Oppo provided a blanket statement to WIRED: “To further consolidate resources and enhance global product strategy synergy, Realme will focus on overseas markets and no longer launch new products in China. OnePlus' product roadmap in China remains unchanged. Both Realme and OnePlus will continue to deliver premium gaming and performance experiences to users.” The statement notably singles out the Chinese market, suggesting that the North American and European markets are no longer a priority.
The demise of OnePlus in Western markets is more than a corporate restructuring—it's a symbolic end to a particular era in smartphones. The 'flagship killer' concept, which OnePlus popularized, has been co-opted by a host of competitors. Brands like Google's Pixel, Motorola's Edge series, and even Samsung's A-series now offer compelling alternatives at various price points. The market that OnePlus once disrupted has matured, and the margins that made its model viable have shrunk.
For tech enthusiasts who grew up with the brand, the news carries a sense of loss. OnePlus was a community-driven company that listened to its fans, at least in its early years. The company's forums were a hub of discussion, and its software updates were eagerly anticipated. That connection has frayed over time, and this exit feels like the final severing.

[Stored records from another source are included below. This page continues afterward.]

Calculated properties

We ran RPBE//rev-vdW-DF2 on the conversion of surface-bound BH3 to surface-bound BH2 and one H adatom on Ru(0001) with acac preadsorbed at an areal density of 2.5 nm⁻² (1.59 nm² cell, acac: acetylacetonate) (remark: any barrier to entering the layer is left out) and found that its TS energy vs. gas-phase reactant is -1.95 eV.

We ran rev-vdW-DF2 on the reaction MoCp(CO)2(NO)* → Mo(cyclo[CCHCHCHCH])(CO)2(NO)* + H* on Mo(110) precovered with 11.4 H per nm² (surface cell area 1.75 nm²) (remark: this method missed its lab check on clean surfaces' barriers; the barrier may be too high, as the path starts above the reactants' lowest state) and found that its TS energy vs. gas-phase reactant is -3.48 eV and its TS energy shift, covered minus clean surface, gas-referenced is 0.66 eV.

Compound & System & Functional & Remark & Defect formation energy at the valence band maximum (q = 0) [eV] \\
\hline
gallium nitride & oxygen substitutional on nitrogen (ON), growth conditions chosen to minimise the dopant's formation energy, chemical potentials of -3.37 eV (O) and -1.13 eV (N) referenced to the elements & r2SCAN with HSE06 band edges + a hydrogenic model with r2SCAN's band mass & not checked against measurements & 1.33 \\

Simulation summary

FrLiHgSe₂ (I4̄m2) was studied in PET-MAD-S 1.6 (machine-learned potential), where its C44 equals 14.91 GPa, its ν (Hill average) equals 0.247, its longitudinal sound speed in the polycrystalline material equals 2.633 km/s, its speed of sound (shear waves, polycrystal) equals 1.525 km/s and its Debye temperature (elastic) equals 161.7 K.
Within DFT-r2SCAN, a TiPdAu₂(100) slab (Pmmn) (t_film = 9.4 Å) is found to have a density of electronic states g(E) within roughly 0.2 eV on either side of the Fermi level of 0.737 states/eV per atom.
Within DFT-r2SCAN, Fe substituting for Rh in A15 Cr3Rh (Pm-3n) (1 in 8) (remark: doubtful: the cells may be in different spin or electronic states, so their differences needn't come from the stated change) is found to have a substitution energy E_sub of -4.79 eV.
The neutral point defect V_Te (6-fold site) in BiSb₂Te₄ (R3̄m) (28 atoms per supercell, pure elements as reference) was studied in r2SCAN+D3(BJ), where its formation energy E_f equals -0.15 eV.
Within TM, PtCuAl₄ (C2/m) is found to have a density of electronic states g(E) within roughly 0.4 eV on either side of the Fermi level of 0.345 states/eV per atom.
Within DFT-HSE06, the (100) surface of MgBeSn2As4 (I-4) (14.4 Å film) is found to have a calculated minimum direct band gap of 1.513 eV.
A (112̄0)-oriented film of Y₂CF₂ (~7 Å thick, indexed on the ordered crystal's axes, outermost Y replaced by Sc) was studied in N12, where its calculated minimum direct band gap equals 1.781 eV.
The point defect Pt_Bi in R-phase BiFeO₃ (1/8 substitution) was studied in DFT-HSE06 (remark: doubtful), where its calculated largest energy gap near the Fermi level equals 1.365 eV, its calculated occupied-unoccupied gap equals 1.104 eV, its total spin magnetic moment of the cell equals 1 μ_B and its max. atomic spin moment m_s equals 4.127 μ_B.
Within WC, the (110) surface of MgZrPdZn (F-43m) (18.3 Å film) is found to have a calculated electronic band gap of 0.00 eV.
The point defect S_O (5-fold site) in paraelectric BaAl₂O₄ (1/24 substitution) was studied in DFT-HSE06, where its calculated largest energy gap near the Fermi level equals 5.289 eV and its calculated occupied-unoccupied gap equals 5.289 eV. When undoped BaAl2O4 (P63) is measured, the band gap is 5.8 eV (approximate).
a Sc₂IrAg(110) slab (Fm3̄m) (t_film = 4.6 Å) was studied in PET-OMat-S (machine-learned potential), where its surface formation energy equals 1.06 J/m2.
Within r2SCAN-L, ZrIr2Zn (Fm-3m) (remark: doubtful: it includes the strain energy of another functional's geometry) is found to have a ΔE_f of -0.71 eV/atom.
The neutral point defect V_Br in CsO₄Br (I4₁/amd) (periodic cell with 24 atoms) was studied in DFT (LDA), where its calculated largest energy gap near the Fermi level equals 2.206 eV and its calculated occupied-unoccupied gap equals 0.178 eV.
The neutral point defect Hfᵢ in Hf₂CSn (R3̄m) (periodic cell with 28 atoms) was studied in HSEsol, where its density of electronic states g(E) within roughly 0.4 eV on either side of the Fermi level equals 0.358 states/eV per atom.
The neutral point defect Au_Pt in Mg₄Pt₂PdAu (R3̄m) (periodic cell with 32 atoms) was studied in DFT-HSE06, where its density of electronic states g(E) within roughly 0.4 eV on either side of the Fermi level equals 0.268 states/eV per atom.
a MgNi₆Ge₆(101̄1) slab (P6/mmm) (t_film = 11.4 Å) was studied in DFT-r2SCAN, where its calculated electronic band gap equals 0.00 eV.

Formula, Symmetry, Functional, Shear modulus of elasticity [GPa], Young's modulus [GPa]
N3Th2V, "Immm, orthorhombic", r2SCAN meta-GGA, 113, 284
Hf7Mg5N14Zr2, "C2/m, monoclinic", r2SCAN meta-GGA, 164, 395
BeGeN2, "Pna21, orthorhombic", r2SCAN+rVV10, 158, 379
Ca4FKNa4O16V4, "I-4, tetragonal", r2SCAN meta-GGA, 31, 79
monoclinic CaGa2O4, -, r2SCAN meta-GGA, 41, 105
Ag2BeGeTe4, "I-4, tetragonal", r2SCAN meta-GGA, 19, 51
As2MoTe2, "P3m1, trigonal", r2SCAN+rVV10, 21, 51
Au2BaLa2Sb4Zn, "I-42d, tetragonal", r2SCAN+rVV10, 34, 87
LiGa2Al, P4/mmm, r2SCAN meta-GGA, 37, 92
AsSe3Tl3, "R3m, rhombohedral", r2SCAN+rVV10, 8, 21
LaLu3Pd2, "P4/mmm, tetragonal", r2SCAN meta-GGA, 24, 63
BiKMg2Se, "P2/m, monoclinic", r2SCAN+rVV10, 18, 44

Calculated properties

Within r²SCAN+rVV10, rock salt Al0.75Sc0.25N with Be on 12.5% of the cation sites and compensating vacancies on 4.17% of the N sites (stress-free, one quasi-random Al30Sc12Be6N46 cell) (remark: this method missed its lab check) is found to have an energy relative to the wurtzite phase of 123.8 meV per formula unit.
Within r2SCAN, rock-salt GaN with 12.5% Ti substitution and 4.17% compensating cation vacancies (both per cation site) (relaxed lattice parameters and positions (zero stress), one Ga40Ti6N48 SQS, no configurational averaging) (remark: the same calculation in r2SCAN+rVV10 missed its lab check) is found to have an energy relative to the wurtzite phase of 682.0 meV per formula unit.
AlN:Zn,Ti (12.5 and 12.5 cat%, respectively), layered hexagonal structure with the layers fixed flat (relaxed lattice parameters and positions (zero stress), one Al36Zn6Ti6N48 SQS, no configurational averaging) was studied in r²SCAN+rVV10 (remark: not checked against measurements), where its energy relative to the wurtzite phase equals 154.9 meV per formula unit.
Within PBEsol, rock salt AlN with Ca on 33.3% of the cation sites and Ta on 16.7% of the cation sites (stress-free, one quasi-random Al24Ca16Ta8N48 cell) (remark: the same calculation in r2SCAN+rVV10 missed its lab check) is found to have an energy relative to the wurtzite phase of 12.5 meV per formula unit.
{"compound": "La-Ga compound La₄Ga₃", "space_group": "R3̄m", "method": "r²SCAN", "g(EF) [per eV per atom]": 1.13}
{"compound": "lanthanum gold carbide (La₄AuC)", "space_group": "C2/c", "method": "r²SCAN", "g(EF) [per eV per atom]": 1.03}
{"compound": "Pt-Au-Be compound Pt₃AuBe₂", "space_group": "P4/mmm", "method": "r²SCAN", "g(EF) [per eV per atom]": 0.25}
{"compound": "Fe-Ni-Rh compound FeNi₇Rh₂", "space_group": "P1̄", "method": "r²SCAN", "g(EF) [per eV per atom]": 0.88}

DFT results

We ran PBEsol on HSE06 geometries on Cu on Zn's site next to a vacancy of Zn in wurtzite ZnO [P63mc] (charge +1, spin 2, about C1 symmetry, nucleus: Zn with 4 O at 1.94 to 2.01 Å, 4.55 Å from the atom with the most spin) (remark: the ground state is unsure; sensitive to the k-mesh) and found that its zinc-67 nuclear quadrupole coupling constant (NQCC) is 11.1 MHz and its atomic spin population (Voronoi partitioning) is 0.015 electrons.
Simulation summary

1. CaPdPtAl2 (space group P4/nmm, tetragonal): r²SCAN shortest Pt–Al bond length 2.46 Å, shortest Pd–Al bond length 2.49 Å, shortest Ca–Pt bond length 3.28 Å
2. Au4BiSb (space group Amm2, orthorhombic): r²SCAN formation energy from the elements 0.07 eV per atom
3. Cs4PbMg3F12 (space group R-3m, rhombohedral): r²SCAN calculated electronic band gap 5.88 eV
4. MgCo8 (space group I4/mmm, tetragonal): r²SCAN bare Drude plasma energy 5.51 eV, minimum unscreened plasma energy over polarizations 5.33 eV, first (lowest) plasmon energy 11.76 eV, −ε_1/ε_2 at 633 nm 0.40, solar absorptance at zero transmittance 31 %, VLT (10 nm film) 20 %
5. VCoPdPt (space group I-4m2, tetragonal): r²SCAN average imaginary part of the interband relative permittivity (800–2500 nm) 53
6. LaSbO3 (space group P21/m): HSE06 calculated electronic band gap 2.31 eV
7. Sr3Cr2O8 (space group P1, triclinic): r2SCAN+U conduction-band effective mass 7.50 mₑ
8. Rb3LaSc2Se6 (space group C2/m, monoclinic): r2SCAN+rVV10 shifted to the HSE06 gap RI (λ = 589 nm, ⊥ ab plane) 2.38, real part of the refractive index for E ∥ b at 589 nm 2.58, real part of the refractive index for E ∥ a at 589 nm 2.58
9. C10H10N2O2S (space group Cc, monoclinic): HSE06 calculated smallest valence-to-conduction band separation at the same k-point 4.31 eV, calculated band gap including spin-orbit coupling 4.31 eV
10. AgCu2Cl6 (space group P-1, triclinic): r2SCAN+rVV10 bulk elastic modulus 24 GPa
11. Hf5NbSi4 (space group P4/m, tetragonal): r²SCAN average Bader charge of Hf 1.23 e, average Bader charge of Nb 0.34 e, average Bader charge of Si -1.62 e
12. SrAl2S4 (space group Fddd): r2SCAN shifted to the HSE06 gap static refractive index n(0) 2.08, high-frequency dielectric constant 4.34, refractive index at a wavelength of 589 nm 2.14, Δn (long-wavelength limit) 0.061, birefringence at 589 nm 0.069, reciprocal dispersive power 26
13. Mg5Ag4Ga4 (space group I4/m, tetragonal): r²SCAN average Bader charge of Mg 1.50 e, average Bader charge of Ag -1.69 e, average Bader charge of Ga -0.18 e
14. Na4TlCl5 (space group Immm, orthorhombic): r2SCAN+rVV10 calculated smallest valence-to-conduction band separation at the same k-point 3.32 eV, calculated band gap including spin-orbit coupling 3.04 eV
15. Eu2AgSi3 (space group Fddd): r²SCAN Si 3p PDOS per atom integrated over occupied states 3.0, Si 3p-band center vs. E_F (occupied states) -3.08 eV
16. V3Cr8Al (space group P3m1, trigonal): r²SCAN volume-normalized absorption cross section of a small nanosphere in water (400–700 nm) 7.4 μm²/μm³, volume-normalized absorption cross section of a small nanosphere in water (700–1350 nm) 2.8 μm²/μm³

Simulation summary

orthorhombic Y₂RhAs in No. 38
functional: DFT-r2SCAN
resistivity–mean free path product along the worst axis: 371 ×10⁻¹⁶ Ω m²

Zn7Ga in I4/mmm
functional: DFT-r2SCAN
resistivity–mean free path product along the worst axis: 6.53 ×10⁻¹⁶ Ω m²

tetragonal La₂Ni₄ZnSi₃ in No. 115
functional: DFT-r2SCAN
resistivity–mean free path product along the worst axis: 26.1 ×10⁻¹⁶ Ω m²

tetragonal La₂Pd₃CuGe₄ in No. 115
functional: DFT-r2SCAN
resistivity–mean free path product along the worst axis: 23.9 ×10⁻¹⁶ Ω m²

Computed values

r2SCAN meta-GGA run on Si substituting for Ru at the Σ3 (112)[1-10] symmetric tilt grain boundary in CsCl-type RuAl, 2.29 solute atoms per nm² finished: d_min(Si-Ru) = 2.40 Å, d_min(Si-Al) = 2.60 Å, Q_Bader of solute Si = -0.48 e, normal expansion relative to the clean grain boundary = -0.02 Å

Within r²SCAN+U, VZnP2O7 (#2) is found to have a volume per atom of 11 A^3/atom.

HSE06 hybrid DFT run on N vacancy with added F near the interface of SiO2 on the polar faces of GaN, 1.3 Å inside GaN from interface 1, SiO2/GaN on the (0001) Ga face (remark: one site in one model; the defect moves or rebonds away from this site; includes a wider rearrangement of the stack; its rebonding leaves an atom further out short of a bond; its depth differs with its charge; not checked against measurements) finished: binding energy (positive if bound) relative to interstitial F 4.9 Å into the GaN (Fermi level at mid-gap of GaN) = 3.75 eV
Ga vacancy near the interface of Al2O3 on GaN(0001), 1.6 Å into the GaN from interface 2 (N-face (0001̄) GaN against Al₂O₃), site bonded to 4 N by HSE06 hybrid DFT (remark: one site in one model; the defect moves or rebonds away from this site) -> net spin moment (charge state +4) 1 μB, shortest distance across the vacancy, N-N (charge state +4) 1.27 Å, largest Hirshfeld spin of one atom, on N (charge state +4) 0.75 μB
Al on Sn's site in free-standing monolayer 1T-SnSe2 by HSE06 hybrid DFT (remark: such sites, shapes and spins missed their lab check) -> net spin moment (charge 0) 1 μB, net spin moment (charge -1) 0.0 μB, distance from the Al atom to its nearest neighbour, Se (charge -1) 2.61 Å, Bader charge of the Al atom (charge -1) 2.21 e
Ag adatom on a freestanding 2H-MoS₂ monolayer by HSE06 hybrid DFT (remark: such sites, shapes and spins missed their lab check) -> net spin moment (charge +1) 0.0 μB, distance from the Ag atom to its nearest neighbour, S (charge +1) 2.68 Å, height of the Ag atom above the sheet's outer atomic plane (charge +1) 1.97 Å, Bader charge of the Ag atom (charge +1) 0.64 e, net spin moment (charge 0) 1 μB, distance from the Ag atom to its nearest neighbour, S (charge 0) 2.80 Å
a Ge dangling bond (backed by two Ge and one O) with added F near the interface of GeO2 on Ge(001), 0.8 Å into the Ge from interface 1 by HSE06 hybrid DFT (remark: one site in one model) -> net spin moment (charge state 0) 0.00 μB, length of the F atom's shortest bond, to Ge (charge state 0) 1.734 Å, intrinsic atomic orbital (IAO) charge of the F atom (charge state 0) -0.51 e
complex of one oxygen vacancy and 2 hydrogen atoms near the a-Al₂O₃/a-InGaZn₄O₇ interface, 0.1 Å into the a-Al₂O₃ from interface 1 by HSE06 hybrid DFT (remark: one site in one model) -> net spin moment (charge state +2) 0.00 μB
hydrogen interstitial near the heterointerface of an amorphous Al₂O₃ film on amorphous In₃GaZn₂O₈, depth of 0.5 Å in amorphous In₃GaZn₂O₈ from interface 1, 1 O neighbor(s) in charge state +1, 1 Ga and 1 Zn neighbor(s) in charge state -1 by HSE06 hybrid DFT (remark: one site in one model) -> net spin moment (charge state -1) 0.00 μB, length of the H atom's shortest bond, to Ga (charge state -1) 1.703 Å, intrinsic atomic orbital (IAO) charge of the H atom (charge state -1) -0.31 e
Nb_W in freestanding 1L WS₂ (2H phase, biaxial strain ε = +4%) by HSE06 hybrid DFT (remark: such sites, shapes and spins missed their lab check) -> net spin moment (charge -1) 0.0 μB, distance from the Nb atom to its nearest neighbour, S (charge -1) 2.48 Å, Bader charge of the Nb atom (charge -1) 1.72 e
extra Au atom on the surface of free-standing puckered monolayer GeS by HSE06 hybrid DFT (remark: such sites, shapes and spins missed their lab check) -> net spin moment (charge +1) 0.0 μB, distance from the Au atom to its nearest neighbour, S (charge +1) 2.37 Å, height of the Au atom above the sheet's outer atomic plane (charge +1) 0.97 Å, Bader charge of the Au atom (charge +1) -0.04 e, net spin moment (charge 0) 1 μB, distance from the Au atom to its nearest neighbour, S (charge 0) 2.50 Å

## GeSi2N4 (R3m), C substituting for N (site 4 of 4), 1 in 16
PBE+D3 results
remark: doubtful
M<sub>tot</sub> per cell: 0.376 μB
largest atomic spin magnetic moment: 0.117 μB

## B2 MgRh, (110)-oriented surface, thickness t = 4.4 Å
PBE results
surface energy: 1.5 J/m^2

## BiSb<sub>3</sub>SeTe<sub>5</sub> (No. 8), neutral Sb-on-Te antisite defect (Sb<sub>Te</sub>) (site 3 of 5), 30-atom supercell
PBE+D4 results
theoretical widest band gap in the vicinity of the Fermi level: 0.403 eV
theoretical energy of the lowest unoccupied state relative to the highest occupied state: 0.000 eV

## Ga<sub>3</sub>InSe<sub>4</sub> (No. 11), free-standing 2D crystal, 2 ML
r²SCAN+D4 results
ionization potential: 5.8 eV

## MoNbSe<sub>8</sub>W<sub>2</sub> (No. 156), In dopant on a W site (In<sub>W</sub>) (site 2 of 2), sublattice concentration 1/8
PET-MAD-S 1.6 (machine-learned potential) results
remark: doubtful: it includes the strain energy of another functional's geometry
energy of substitution: 3.0 eV

## zinc-blende CdSe (F-43m), neutral Se vacancy, 32-atom cell
PBE results
average displacement of first-nearest-neighbor atoms away from the defect site: -0.131 Å
max. displacement of host atoms: 0.766 Å

## chalcopyrite BeSiAs2 (I-42d), Se substituting for As, 1 in 16
HSE06 results
theoretical energy of the lowest unoccupied state relative to the highest occupied state: 0.000 eV

## Sc2CN (P4/mmm), (110) surface, 4.6 Å film
PBE results
density of electronic states g(E) within roughly 0.2 eV on either side of the Fermi level: 0.572 states/eV per atom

## hydroxylated α-cristobalite SiO2(101) (4.9 OH/nm², single silanols), etch step (*O)3Ti(OH) + HF(g) → (*O)3TiF + H2O(g) (HF replacing OH; Ti in place of the reacting Si atom), 1.63 nm² cell
RPBE//r²SCAN+rVV10 results
remark: r2SCAN+rVV10 missed its lab check on barriers; a higher saddle may lie on the way; the saddle covers only a later part of the step
E_act (measured from the beginning of the reaction pathway): 0.01 eV
E(TS) − E(separated reactants): -0.62 eV
overall reaction barrier, taken as the greatest climb from any state to a later one on the energy profile including desorption: 0.36 eV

optB88-vdW//rev-vdW-DF2 predicts that the reaction RuO(C2H5)F3* + H* → RuOF3* + C2H6* on Ru(0001) (remark: the same calculation in rev-vdW-DF2 missed its lab check; only an estimate, as no saddle converged) has an activation barrier from the separately adsorbed reactants of 1.13 eV.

When the (11$\bar{2}$0) face of As$_{2}$Cu$_{2}$Y (No. 164) (t$_{film}$ = 4.0 Å) is calculated with HSE06 (remark: doubtful: it includes the strain energy of another functional's geometry), the surface energy σ is 0.82 J m⁻².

When asked if Carl Pei would care to comment, a Nothing spokesperson declined. Nothing, Pei's current venture, has carved out its own niche with transparent design and a focus on the enthusiast market—a space OnePlus once owned.
OnePlus' exit leaves a gap in the US and European markets, but it's a gap that competitors are already filling. Apple and Samsung continue to dominate the premium segment, while Google and Motorola have strengthened their mid-range offerings. The loss of OnePlus may accelerate the consolidation of the Android market, leaving consumers with fewer choices for high-value devices.
For those holding onto a OnePlus device, the immediate future is uncertain. Software support may dwindle, and the vibrant community that once surrounded the brand may fade. But the legacy of the flagship killer will endure in the devices that followed its blueprint.
As the smartphone industry moves forward, the story of OnePlus serves as a cautionary tale: even the most passionate fanbase cannot sustain a brand if the parent company's strategy shifts. The OnePlus that tech fans loved is all but dead, and the US and European markets will soon feel its absence.